* _Assigned task_: Are you able to quote each entry exactly as written?
▬▬▬▬▬▬▬▬▬▬
{"formula": "VTaGe4", "sg": "C2/m", "case": "at 20 GPa", "xc": "HSE12s", "cell volume per atom [A^3/atom]": 13.7}
{"formula": "monoclinic VSeBr", "sg": "P21/m, #11", "case": "at 6 GPa", "xc": "HSE06+D3", "cell volume per atom [A^3/atom]": 20.2}
{"formula": "tetragonal RhCu2Al", "sg": "P4/mmm, #123", "xc": "DFT (r2SCAN)", "cell volume per atom [A^3/atom]": 12.5}
{"formula": "hexagonal MgTi", "sg": "P-6m2, #187", "xc": "DFT (r2SCAN)", "cell volume per atom [A^3/atom]": 19.5}
{"formula": "orthorhombic Sb2Se3", "sg": "Fdd2, #43", "xc": "SevenNet-0 (machine-learned potential)", "remark": "doubtful: it relaxed to a cell whose proportions differ from the given one's by over 8%", "cell volume per atom [A^3/atom]": 31.4, "measured": "Sb2Se3 (Pnma): volume = 27.09 Å³/atom (diffraction)"}
{"formula": "triclinic AsOF", "sg": "P-1, #2", "case": "at 8 GPa", "xc": "HSE06+D3", "cell volume per atom [A^3/atom]": 12.3}
{"formula": "tetragonal ordered Mg0.6Zn0.4Te", "sg": "I-4m2, #119", "case": "+0.75% uniaxial strain along [001]", "xc": "DFT (r2SCAN)", "cell volume per atom [A^3/atom]": 31.7}
{"formula": "tetragonal CaYPt2", "sg": "P4/mmm, #123", "case": "+1.5% uniaxial strain along [001]", "xc": "hybrid DFT (HSE06)", "cell volume per atom [A^3/atom]": 21.6}
{"formula": "NbPd", "sg": "P4/mmm", "xc": "SevenNet-0 (machine-learned potential)", "cell volume per atom [A^3/atom]": 16.6}
{"formula": "trigonal SnSiC", "sg": "P-3m1, #164", "case": "-3% uniaxial strain along [1-100]", "xc": "SOGGA", "cell volume per atom [A^3/atom]": 17.2}
{"formula": "monoclinic Au2HgSiS3Te", "sg": "Cm, #8", "case": "+2.25% biaxial strain in the (001) plane", "xc": "DFT (r2SCAN)", "cell volume per atom [A^3/atom]": 25.8}
{"formula": "tetragonal Hf4PtPd", "sg": "P4/mmm, #123", "xc": "rMS-RPBEl", "cell volume per atom [A^3/atom]": 19.1}
{"formula": "trigonal Ga4NP2Sb", "sg": "P3m1, #156", "xc": "PET-OMat-S (machine-learned potential)", "cell volume per atom [A^3/atom]": 20.5}
{"formula": "triclinic AlSb3Nb4O16", "sg": "P1, #1", "xc": "DFT (r2SCAN)", "cell volume per atom [A^3/atom]": 14.0}
{"formula": "trigonal Li2BaCaSb2", "sg": "P-3m1, #164", "xc": "DFT-PBEsol", "cell volume per atom [A^3/atom]": 26.9}
{"formula": "4Ha-TaSe2", "case": "-1% biaxial strain in the (0001) plane", "xc": "r2SCAN+D3(BJ)", "cell volume per atom [A^3/atom]": 21.7, "measured": "unstrained TaSe2 (P63/mmc): volume = 21.67 Å³/atom (diffraction)"}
▬▬▬▬▬▬▬▬▬▬
* _Final answer_:
{"formula": "VTaGe4", "sg": "C2/m", "case": "at 20 GPa", "xc": "HSE12s", "cell volume per atom [A^3/atom]": 13.7}
{"formula": "monoclinic VSeBr", "sg": "P21/m, #11", "case": "at 6 GPa", "xc": "HSE06+D3", "cell volume per atom [A^3/atom]": 20.2}
{"formula": "tetragonal RhCu2Al", "sg": "P4/mmm, #123", "xc": "DFT (r2SCAN)", "cell volume per atom [A^3/atom]": 12.5}
{"formula": "hexagonal MgTi", "sg": "P-6m2, #187", "xc": "DFT (r2SCAN)", "cell volume per atom [A^3/atom]": 19.5}
{"formula": "orthorhombic Sb2Se3", "sg": "Fdd2, #43", "xc": "SevenNet-0 (machine-learned potential)", "remark": "doubtful: it relaxed to a cell whose proportions differ from the given one's by over 8%", "cell volume per atom [A^3/atom]": 31.4, "measured": "Sb2Se3 (Pnma): volume = 27.09 Å³/atom (diffraction)"}
{"formula": "triclinic AsOF", "sg": "P-1, #2", "case": "at 8 GPa", "xc": "HSE06+D3", "cell volume per atom [A^3/atom]": 12.3}
{"formula": "tetragonal ordered Mg0.6Zn0.4Te", "sg": "I-4m2, #119", "case": "+0.75% uniaxial strain along [001]", "xc": "DFT (r2SCAN)", "cell volume per atom [A^3/atom]": 31.7}
{"formula": "tetragonal CaYPt2", "sg": "P4/mmm, #123", "case": "+1.5% uniaxial strain along [001]", "xc": "hybrid DFT (HSE06)", "cell volume per atom [A^3/atom]": 21.6}
{"formula": "NbPd", "sg": "P4/mmm", "xc": "SevenNet-0 (machine-learned potential)", "cell volume per atom [A^3/atom]": 16.6}
{"formula": "trigonal SnSiC", "sg": "P-3m1, #164", "case": "-3% uniaxial strain along [1-100]", "xc": "SOGGA", "cell volume per atom [A^3/atom]": 17.2}
{"formula": "monoclinic Au2HgSiS3Te", "sg": "Cm, #8", "case": "+2.25% biaxial strain in the (001) plane", "xc": "DFT (r2SCAN)", "cell volume per atom [A^3/atom]": 25.8}
{"formula": "tetragonal Hf4PtPd", "sg": "P4/mmm, #123", "xc": "rMS-RPBEl", "cell volume per atom [A^3/atom]": 19.1}
{"formula": "trigonal Ga4NP2Sb", "sg": "P3m1, #156", "xc": "PET-OMat-S (machine-learned potential)", "cell volume per atom [A^3/atom]": 20.5}
{"formula": "triclinic AlSb3Nb4O16", "sg": "P1, #1", "xc": "DFT (r2SCAN)", "cell volume per atom [A^3/atom]": 14.0}
{"formula": "trigonal Li2BaCaSb2", "sg": "P-3m1, #164", "xc": "DFT-PBEsol", "cell volume per atom [A^3/atom]": 26.9}
{"formula": "4Ha-TaSe2", "case": "-1% biaxial strain in the (0001) plane", "xc": "r2SCAN+D3(BJ)", "cell volume per atom [A^3/atom]": 21.7, "measured": "unstrained TaSe2 (P63/mmc): volume = 21.67 Å³/atom (diffraction)"}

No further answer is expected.